Dutch Students Talk Space During e-Mission

May 21 2010

When it comes to reaching the Moon, Mars, and beyond, young explorers speak a universal language.

Today students from De Eendracht primary school in the Netherlands practiced their English and helped NASA rescue a ship lost in the outer planets. The students took part in the Moon, Mars, and Beyond e-Mission™ from the Holland Space Center near Amsterdam, connecting via videoconference with the Challenger Learning Center in Wheeling and assistant director Kathleen Frank. The students were ages 11-12.

This mission was the second time this spring the Challenger Learning Center® has conducted an e-Mission with Dutch students. Today's mission took place via the Holland Space Center, a similar organization to Challenger that works with the European Space Agency in promoting space science. It offers students programs to spur their interest in space and astronomy while building their skills in science, technology, and mathematics. Judging by today's enthusiastic group of students, the e-Mission helped the students achieve those goals.

"Doing the transmission was fun because the messages were on the computer, and they kept coming in," said Kristine, a student who served as one of the communications officers for the mission. Her job involved receiving data about the lost ship that Frank was sending from mission control in Wheeling. "I had a book to help me put the messages in the right sequence, so it wasn't as difficult," Kristine added.

"It was good to work with other kids who I don't know and to learn about the planets," she said. Kristine was one of the more fluent speakers of English, so she translated the information into Dutch for other students.

Roland Taams, who operates the Holland Space Center, complimented the students.

"They're very smart children. They translated for themselves. They have to take English, and they practice in their houses with their families," Taams said.
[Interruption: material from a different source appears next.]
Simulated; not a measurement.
{"formula": "SrFeZr2N4", "space_group": "Cmcm", "property": "plasma frequency and Fermi velocity", "method": {"name": "r²SCAN", "program": "The DFT code and BoltzTraP2 26.3.1", "known_error": "In our tests on 28 metals, its plasma frequencies missed the measured ones by 13% in the median and were mostly too high, most of all in the magnets Fe and FeSn, at 1.7 and 2.6 times the measured."}, "notes": ["BoltzTraP2 interpolated the bands from 400 irreducible k-points. The sums over the Fermi surface are at 300 K, without spin–orbit coupling, averaged over magnetic domains. The plasma frequency is Drude's, unscreened. All electrons are taken to have one mean free path λ, which isn't calculated. Correlations that make electrons heavier are left out.", "These are the figures of the magnetic order that is given, and can change much with that order.", "The remaining notes are on the crystal's structure and ground state.", "r²SCAN can give a metal moments that are too large, or that the real one lacks, and can choose the wrong order."], "caution": "The crystal's structure or ground state is in some doubt; see the notes after the results.", "structure": {"cell": {"a": 3.296, "b": 11.263, "c": 11.265}, "sites": [["Sr", "4c", 0, 0.0992, 0.25], ["Fe", "4c", 0, 0.8304, 0.25], ["Zr", "8f", 0, 0.3677, 0.0476], ["N", "4a", 0, 0, 0], ["N", "4c", 0, 0.4213, 0.25], ["N", "8f", 0, 0.2624, 0.609]], "relaxed_in": "r²SCAN", "starting_structure": "a calculated one from the Alexandria database"}, "values": {"plasma_frequency_eV": 1.9, "rms_fermi_velocity_1e5_m_per_s": 2.57, "resistivity_times_mean_free_path_1e-16_ohm_m2": 37.7, "lowest_plasma_frequency_eV": 1.3, "highest_plasma_frequency_eV": 2.32, "resistivity_times_mean_free_path_along_best_axis_1e-16_ohm_m2": 28.6, "resistivity_times_mean_free_path_along_worst_axis_1e-16_ohm_m2": 70.2}, "ground_state": {"method": "r²SCAN", "program": "dft", "energy_above_hull_meV_per_atom": 0, "magnetic_order": "antiferromagnetic"}, "notes_on_the_results": {"notes": ["The plasma frequency is 2.32 eV along a, 1.94 along c and 1.30 along b, with a root mean square of 1.90. On their own k-mesh, these sums have 0.27 states per eV and atom at the Fermi level.", "The resistivity times λ is 28.6 × 10⁻¹⁶ Ω m² along a, 32.8 along c and 70.2 along b, with a harmonic mean of 37.7.", "The remaining notes are on the crystal's structure and ground state.", "In its magnetic order, a distortion strains the crystal by up to 0.3% and shifts atoms by up to 0.04 Å, which is averaged out in the structure that is given.", "Without a U, r²SCAN may turn an insulating nitride with moments into a metal: in our tests HSE06 opened a gap of over 0.3 eV in 12 of 40 such metals."]}, "run_times": {"this_property": ["r²SCAN single point with band energies, 5 runs (32 atoms, 320 k-points, spin-polarised): from 78 s (bands at 58 k-points) to 4.4 min (bands at 400 k-points) on 16 vCPUs (AMD EPYC), summing to 14 min.", "BoltzTraP2, band interpolation and Boltzmann transport, 3 runs (32 atoms, 12 bands): from 3 s (58 irreducible k-points) to 3 s (400 irreducible k-points) on 4 vCPUs (AMD EPYC), summing to 9 s.", "Together these used 3.8 vCPU-hours."]}}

After the mission Frank asked the students what questions they had. They wanted to know what state Wheeling is in and where it's at in the United States. They also asked what time it was at Wheeling (9 a.m. when the mission ended) and what time Frank had to get up to start the mission on time (4:30 a.m.!). There is a six-hour time difference between Wheeling and The Hague.

The Netherlands is one of 14 countries to which the Challenger Learning Center has expanded its missions.